● **YOUR GOAL**
Could you print exactly the lines of the listing below, starting at the line that has "(11-20) surface, 5.3" and ending at the line that has "Sb incorporated on", and only those lines?

● **DATA UNDER STUDY**
Segment Open
Simulation summary

Crystal  Space group  Case  Functional  Remark  Result  observed
wurtzite InSb  No. 186  (10-10) face, t_film = 4.0 Å  DFT (PBEsol)  -  electron affinity 3.73 eV  InSb (zincblende, F-43m): electron affinity 4.69 eV (300 K)
L12 Ni3Si  -  (111) face, t_film = 10.0 Å  DFT (PBE)  -  density of states within about 0.2 eV of the Fermi level 0.953 states/eV per atom  -
GeSiN2O  No. 8  -  MACE-MPA-0+D3(BJ) (machine-learned potential)  -  energy of formation -1.24 eV per atom  -
Ti3Cr3S  No. 8  (010) face, t_film = 3.8 Å  DFT (PBE)  doubtful  density of states within about 0.2 eV of the Fermi level 1.569 states/eV per atom  -
rhombohedral Bi  -  (11-20) face, t_film = 4.6 Å  DFT-LDA  -  work function 4.32 eV  Bi (A7, R-3m): work function 4.28 eV (thermionic)
Sb2Te3  No. 166  two-dimensional (2D) nanosheet, 1L nanosheet  DFT (r2SCAN)  doubtful: it includes the strain energy of another functional's geometry  energy of formation -0.11 eV per atom  -
In6P3Sb2As  No. 157  -  PET-OMAD-S+D3(BJ) (machine-learned potential)  -  longitudinal speed of sound in a polycrystal 4.011 km/s; transverse speed of sound in a polycrystal 2.036 km/s; elastic Debye temperature 224.3 K  -
TaVN2  No. 187  (11-20) face, t_film = 8.6 Å  DFT (PBE)  -  surface energy 2.92 J/m²  -
AuSb2  No. 205  neutral Sb-on-Au antisite defect, 24-atom supercell  DFT (PBE)  -  density of states within about 0.4 eV of the Fermi level 0.391 states/eV per atom  -
ordered Nb0.5Ta0.5VO4  No. 6  -  DFT (r2SCAN)  -  density of states within about 0.4 eV of the Fermi level 0.308 states/eV per atom; spin polarisation near the Fermi level 85.63 %; largest spin moment on one atom 1.847 μB  -
YSc2AlN4  R3m  (11-20) surface, 4.8 Å film  DFT (PBE)  -  mean distance to the nearest neighbour 2.008 Å; distance between the film's outermost nuclei 4.078 Å; shortest distance between two atoms 1.796 Å  -
Cs2RbTaO8  No. 121  As incorporated on the O sublattice (7-fold site), substitution level 1/16  DFT-LDA  -  lattice constant a 7.326 Å; lattice constant c 7.897 Å; mean distance from the doped site to its nearest neighbour 1.835 Å; change in volume per atom 5.856 %  -
Al2NP  No. 166  -  DFT (PBEsol)  -  lowest optical phonon at the zone centre (negative if imaginary) 224.1 cm⁻¹  -
Pt2Ni3  No. 12  -  vdW-DF-cx  -  net moment 0.56 μB per atom  -
CuBS2  No. 122  (110) face, t_film = 7.0 Å  hybrid DFT (HSE06)  -  calculated smallest direct gap 2.624 eV  CuBS2 (I-42d): optical gap 3.61 eV (at an unstated temperature, by diffuse reflectance, on a powder)
ordered In0.2Ga0.4Al0.4As  No. 8  (010) face, t_film = 4.1 Å  DFT-LDA  -  electron affinity 3.78 eV  -
ZrSiC2  No. 160  Al incorporated on the Si sublattice, substitution level 1/7  DFT (PBEsol)  -  calculated widest gap near the Fermi level 0.993 eV; calculated gap between filled and empty levels 0.000 eV  -
MnNiP  P-62m  neutral Mn vacancy, 27-atom cell  DFT (PBE)  -  mean outward shift of the defect site's first shell of neighbours -0.013 Å; largest shift of a host atom 0.050 Å  -
YAlO3  R-3c  (11-20) surface, 5.3 Å film  DFT (PBEsol)  -  electron affinity 2.34 eV  -
BiPd  P63/mmc  (11-20) surface, 8.5 Å film  PET-MAD-S 1.6 (machine-learned potential)  -  surface energy 0.79 J/m²  -
Ga5AlAs6  P3m1  -  DFT (r2SCAN)  -  calculated widest gap near the Fermi level 1.037 eV; calculated gap between filled and empty levels 1.037 eV  -
ScAlO3  No. 161  (11-20) face, t_film = 7.7 Å  DFT (PBE)  -  ionization potential 6.59 eV  -
ordered W0.5Mo0.5Se2  No. 187  neutral W-on-Mo antisite defect, biaxially strained by +0.75% in the (0001) plane, cell of 24 atoms  HSE06@PBE  -  calculated widest gap near the Fermi level 1.247 eV; calculated gap between filled and empty levels 1.247 eV  W0.5Mo0.5Se2 (monolayer, P63/mmc): optical gap 1.63 eV (monolayer, 12 K, photoluminescence)
ZnSnSi2O7  No. 5  Sb incorporated on the Si sublattice, substitution level 1/6  DFT (PBEsol)  -  largest spin moment on one atom 0.138 μB  -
[PBEsol + defect scattering theory] Ni₂Si (Pnma) (remark: not checked against measurements): ρ0 per at.% excess Ni (dilute limit, Ni_Si antisites) = 18.5 μΩ cm, vacancy resistivity per at.% of Si in excess of stoichiometry, dilute limit, for vacant 4c Ni Wyckoff sites with closest neighbor Si at 2.29 Å = 29.5 μΩ cm
[PBEsol + defect scattering theory] Ni5Al3 (Cmmm), with the a axis shorter than b (remark: not checked against measurements): residual resistivity per at.% excess Ni in the dilute limit, with Ni_Al antisites at the 2b Al site = 11.2 μΩ cm, dilute-limit residual resistivity increase per at.% of excess Al, off-stoichiometry accommodated by Al antisites on the Ni 2a sublattice = 22.1 μΩ cm
[RPBE + defect scattering theory] NiSi (Pnma) (remark: not checked against measurements; this defect holds the excess only below a site fraction of about 5e-08 at 400 °C): dilute-limit residual resistivity increase per at.% of excess Ni, off-stoichiometry accommodated by vacancies on the Si sublattice = 25.6 μΩ cm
Segment Closed
● **ANSWER TO THE EXERCISE**
YAlO3  R-3c  (11-20) surface, 5.3 Å film  DFT (PBEsol)  -  electron affinity 2.34 eV  -
BiPd  P63/mmc  (11-20) surface, 8.5 Å film  PET-MAD-S 1.6 (machine-learned potential)  -  surface energy 0.79 J/m²  -
Ga5AlAs6  P3m1  -  DFT (r2SCAN)  -  calculated widest gap near the Fermi level 1.037 eV; calculated gap between filled and empty levels 1.037 eV  -
ScAlO3  No. 161  (11-20) face, t_film = 7.7 Å  DFT (PBE)  -  ionization potential 6.59 eV  -
ordered W0.5Mo0.5Se2  No. 187  neutral W-on-Mo antisite defect, biaxially strained by +0.75% in the (0001) plane, cell of 24 atoms  HSE06@PBE  -  calculated widest gap near the Fermi level 1.247 eV; calculated gap between filled and empty levels 1.247 eV  W0.5Mo0.5Se2 (monolayer, P63/mmc): optical gap 1.63 eV (monolayer, 12 K, photoluminescence)
ZnSnSi2O7  No. 5  Sb incorporated on the Si sublattice, substitution level 1/6  DFT (PBEsol)  -  largest spin moment on one atom 0.138 μB  -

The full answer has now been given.